I don't have any control over the site's inner workings. I think that if this happened, our site would be much better. How can I encourage more users to be interested in the behind the scenes stuff to let the community flourish? I know not every user will be interested, but is there anything I can do?

2 Answers 2


I recommend a two-pronged approach:

  1. Choose the issues that are most important to get broader input on and publicize those in whatever general ways are available to you -- links in newsletters or blog posts, the Community Bulletin on Stack Exchange, "featured" lists/tags, etc. Asking people to dig through a pile of such discussions (like, say, by visiting a meta site on SE) might overwhelm some; pick some important items and ask people to look at those.

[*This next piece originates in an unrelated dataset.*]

0.6504, 0.5534], ["O", 0.1056, 0.0394, 0.8824], ["Hf", 0.4044, 0.3785, 0.5262], ["Ga", 0.2875, 0.8545, 0.8261], ["Ga", 0.4013, 0.856, 0.5091], ["O", 0.3939, 0.3415, 0.4604], ["O", 0.6824, 0.6966, 0.4809], ["O", 0.9063, 0.9137, 0.7729], ["O", 0.1788, 0.1438, 0.7817], ["O", 0.9978, 0.7409, 0.734], ["O", 0.1291, 0.9059, 0.809], ["Ga", 0.6897, 0.2181, 0.8644], ["Ga", 0.858, 0.3787, 0.9251], ["O", 0.0737, 0.3418, 0.8126], ["Ga", 0.0564, 0.9713, 0.5511], ["Ga", 0.8574, 0.2066, 0.6876], ["O", 0.7776, 0.2898, 0.8192], ["Hf", 0.9401, 0.4298, 0.6164], ["O", 0.1366, 0.7029, 0.6554], ["Ga", 0.7802, 0.6741, 0.9376], ["O", 0.8097, 0.6729, 0.7016], ["Ga", 0.3586, 0.6434, 0.565], ["O", 0.0267, 0.9218, 0.9544], ["O", 0.1912, 0.48, 0.7564], ["O", 0.4211, 0.2036, 0.5482], ["Ga", 0.481, 0.7949, 0.8945], ["Ga", 0.1203, 0.5156, 0.5312], ["O", 0.3632, 0.3131, 0.7779], ["Ga", 0.0771, 0.6945, 0.5992], ["O", 0.6028, 0.4578, 0.8099], ["O", 0.3724, 0.7299, 0.7021], ["O", 0.9149, 0.8758, 0.8586], ["O", 0.0299, 0.543, 0.5809], ["O", 0.5294, 0.2046, 0.862], ["O", 0.9644, 0.1108, 0.719], ["O", 0.3467, 0.7355, 0.6136], ["O", 0.6024, 0.5418, 0.6391], ["O", 0.4698, 0.758, 0.9481], ["O", 0.4776, 0.9775, 0.4868], ["Ga", 0.1109, 0.0605, 0.8253], ["O", 0.5626, 0.6842, 0.855], ["O", 0.871, 0.8558, 0.463], ["Ga", 0.679, 0.9735, 0.91], ["O", 0.0436, 0.9852, 0.4966], ["O", 0.6006, 0.7598, 0.6696], ["O", 0.711, 0.8141, 0.9069], ["O", 0.4903, 0.5104, 0.4964], ["O", 0.2457, 0.1541, 0.4833], ["O", 0.7166, 0.8965, 0.7279], ["O", 0.1511, 0.2893, 0.7185], ["O", 0.5001, 0.9409, 0.7165], ["O", 0.7543, 0.8702, 0.6304], ["O", 0.1669, 0.0939, 0.5658], ["Ga", 0.715, 0.2504, 0.7674], ["Ga", 0.8302, 0.9939, 0.8224], ["Ga", 0.279, 0.8828, 0.6003], ["O", 0.3621, 0.3857, 0.9757], ["Hf", 0.6367, 0.9414, 0.6709], ["Hf", 0.6224, 0.4907, 0.8682], ["O", 0.6968, 0.8795, 0.812], ["O", 0.9329, 0.2651, 0.9527], ["O", 0.1333, 0.1477, 0.9786], ["O", 0.9353, 0.0371, 0.5835], ["Ga", 0.3192, 0.1276, 0.6547], ["O", 0.2369, 0.7383, 0.7835], ["Ga", 0.0676, 0.4721, 0.8481], ["O", 0.7554, 0.6038, 0.8859], ["O", 0.2196, 0.5297, 0.8561], ["O", 0.5409, 0.5087, 0.7194], ["Hf", 0.7569, 0.9979, 0.5845]]}, "definitions": "The barrier for holes is the channel's valence edge less the insulator's, and that for electrons is the insulator's conduction edge less the channel's. By our own rule, the glass's valence edge passes over one filled level for every 20 anions, which in oxides usually puts it 0.2 to 0.7 eV under the highest, and with nitrogen can put it further. Its conduction edge passes over up to as many empty levels that are spread over fewer than ten atoms.", "run_times": ["r²SCAN and HSE06 on the channel's crystal in our DFT code (8 atoms): 44 s on 16 vCPUs (Intel Xeon).", "melt, quench and vibrations of the glass with PET-MAD, 6 runs (117 atoms): 2,492 to 3,789 s each on 4 vCPUs (AMD EPYC).", "r²SCAN relaxation of the glass in our DFT code, 6 runs (117 atoms): 137 to 521 s each on 16 vCPUs (AMD EPYC, Intel Xeon).", "levels of the glass in our DFT code, once with HSE06 and twice with dielectric-dependent PBE0, 6 runs (117 atoms): 489 to 868 s each on 16 vCPUs (AMD EPYC).", "melt and quench of the insulator on the channel with PET-MAD, 10 runs (247 atoms): 598 to 1,613 s each on 16 vCPUs (AMD EPYC, Intel Xeon).", "r²SCAN relaxation of the stack in our DFT code, 10 runs (247 atoms): 286 to 769 s each on 16 vCPUs (Intel Xeon)."]}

  2. Targeted invitations. Pay attention to your users as individuals. Is Joe really active in reviewing and closing questions? Ask Joe, specifically, to weigh in on guidelines for closing questions, which is being discussed at this link. Is Sue giving a lot of feedback via comments? Ask her for input on this discussion over here about how comments should be moderated. Does Lee care deeply about a particular topic that could fall on either side of the on-/off-topic line? Ask him if he would consider making a post to explain the nuances of the topic, as a way of educating other members in evaluating questions.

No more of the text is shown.